** TASK REQUIREMENTS **
Once you reach the line containing "(P6/mmm, load 0.29" in the entries below, write out that line and each one after it down to the line containing "(111) face, load", exactly and with nothing added.

Stored items
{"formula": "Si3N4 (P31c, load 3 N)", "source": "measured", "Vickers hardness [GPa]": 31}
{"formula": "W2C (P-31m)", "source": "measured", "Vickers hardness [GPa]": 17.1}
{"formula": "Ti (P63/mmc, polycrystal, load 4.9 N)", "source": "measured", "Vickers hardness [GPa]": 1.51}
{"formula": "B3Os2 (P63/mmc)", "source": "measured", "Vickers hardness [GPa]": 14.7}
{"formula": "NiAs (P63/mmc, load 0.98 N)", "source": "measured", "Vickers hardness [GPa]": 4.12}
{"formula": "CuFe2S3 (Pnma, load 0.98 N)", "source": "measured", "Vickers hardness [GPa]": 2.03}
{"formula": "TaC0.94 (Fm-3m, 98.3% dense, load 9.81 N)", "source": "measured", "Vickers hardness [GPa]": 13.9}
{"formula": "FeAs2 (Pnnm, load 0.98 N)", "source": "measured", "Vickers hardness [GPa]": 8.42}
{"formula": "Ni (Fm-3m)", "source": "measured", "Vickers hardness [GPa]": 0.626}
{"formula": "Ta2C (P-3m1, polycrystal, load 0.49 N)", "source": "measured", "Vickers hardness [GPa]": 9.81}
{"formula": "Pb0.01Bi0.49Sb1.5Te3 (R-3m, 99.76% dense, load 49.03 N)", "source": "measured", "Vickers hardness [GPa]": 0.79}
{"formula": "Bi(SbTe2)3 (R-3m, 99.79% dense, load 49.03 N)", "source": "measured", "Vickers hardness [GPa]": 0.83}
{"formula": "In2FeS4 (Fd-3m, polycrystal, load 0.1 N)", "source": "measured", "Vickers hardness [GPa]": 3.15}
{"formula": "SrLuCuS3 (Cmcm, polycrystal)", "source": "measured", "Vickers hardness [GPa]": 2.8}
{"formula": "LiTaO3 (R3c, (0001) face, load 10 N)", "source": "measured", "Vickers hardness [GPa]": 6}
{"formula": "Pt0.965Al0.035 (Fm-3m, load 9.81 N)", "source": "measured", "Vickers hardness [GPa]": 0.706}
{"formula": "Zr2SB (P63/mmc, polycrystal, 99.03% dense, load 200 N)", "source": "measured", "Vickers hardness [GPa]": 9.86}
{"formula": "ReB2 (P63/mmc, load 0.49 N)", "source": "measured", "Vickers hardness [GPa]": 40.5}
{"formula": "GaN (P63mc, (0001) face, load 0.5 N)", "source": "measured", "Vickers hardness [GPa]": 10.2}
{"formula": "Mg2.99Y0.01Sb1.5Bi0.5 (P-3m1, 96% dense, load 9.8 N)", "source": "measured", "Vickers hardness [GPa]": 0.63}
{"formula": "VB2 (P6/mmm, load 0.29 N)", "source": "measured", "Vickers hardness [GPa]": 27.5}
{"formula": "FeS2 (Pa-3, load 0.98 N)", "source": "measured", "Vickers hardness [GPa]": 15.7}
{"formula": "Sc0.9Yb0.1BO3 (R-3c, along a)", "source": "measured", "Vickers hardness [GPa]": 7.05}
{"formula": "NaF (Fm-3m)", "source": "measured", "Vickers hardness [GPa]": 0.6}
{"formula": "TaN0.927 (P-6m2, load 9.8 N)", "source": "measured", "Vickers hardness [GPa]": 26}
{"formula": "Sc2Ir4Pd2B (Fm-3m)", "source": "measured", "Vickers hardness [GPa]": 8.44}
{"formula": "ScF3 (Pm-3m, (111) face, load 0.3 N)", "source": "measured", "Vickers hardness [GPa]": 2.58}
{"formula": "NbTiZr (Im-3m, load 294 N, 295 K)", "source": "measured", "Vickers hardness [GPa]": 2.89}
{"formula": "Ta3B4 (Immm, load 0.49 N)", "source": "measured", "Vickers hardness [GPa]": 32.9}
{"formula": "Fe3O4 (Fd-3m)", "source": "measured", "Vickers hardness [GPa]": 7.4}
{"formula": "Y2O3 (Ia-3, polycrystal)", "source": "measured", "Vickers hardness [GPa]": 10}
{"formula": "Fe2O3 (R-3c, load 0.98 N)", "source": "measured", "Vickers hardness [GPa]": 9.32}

** FINISHED EXERCISE **
{"formula": "VB2 (P6/mmm, load 0.29 N)", "source": "measured", "Vickers hardness [GPa]": 27.5}
{"formula": "FeS2 (Pa-3, load 0.98 N)", "source": "measured", "Vickers hardness [GPa]": 15.7}
{"formula": "Sc0.9Yb0.1BO3 (R-3c, along a)", "source": "measured", "Vickers hardness [GPa]": 7.05}
{"formula": "NaF (Fm-3m)", "source": "measured", "Vickers hardness [GPa]": 0.6}
{"formula": "TaN0.927 (P-6m2, load 9.8 N)", "source": "measured", "Vickers hardness [GPa]": 26}
{"formula": "Sc2Ir4Pd2B (Fm-3m)", "source": "measured", "Vickers hardness [GPa]": 8.44}
{"formula": "ScF3 (Pm-3m, (111) face, load 0.3 N)", "source": "measured", "Vickers hardness [GPa]": 2.58}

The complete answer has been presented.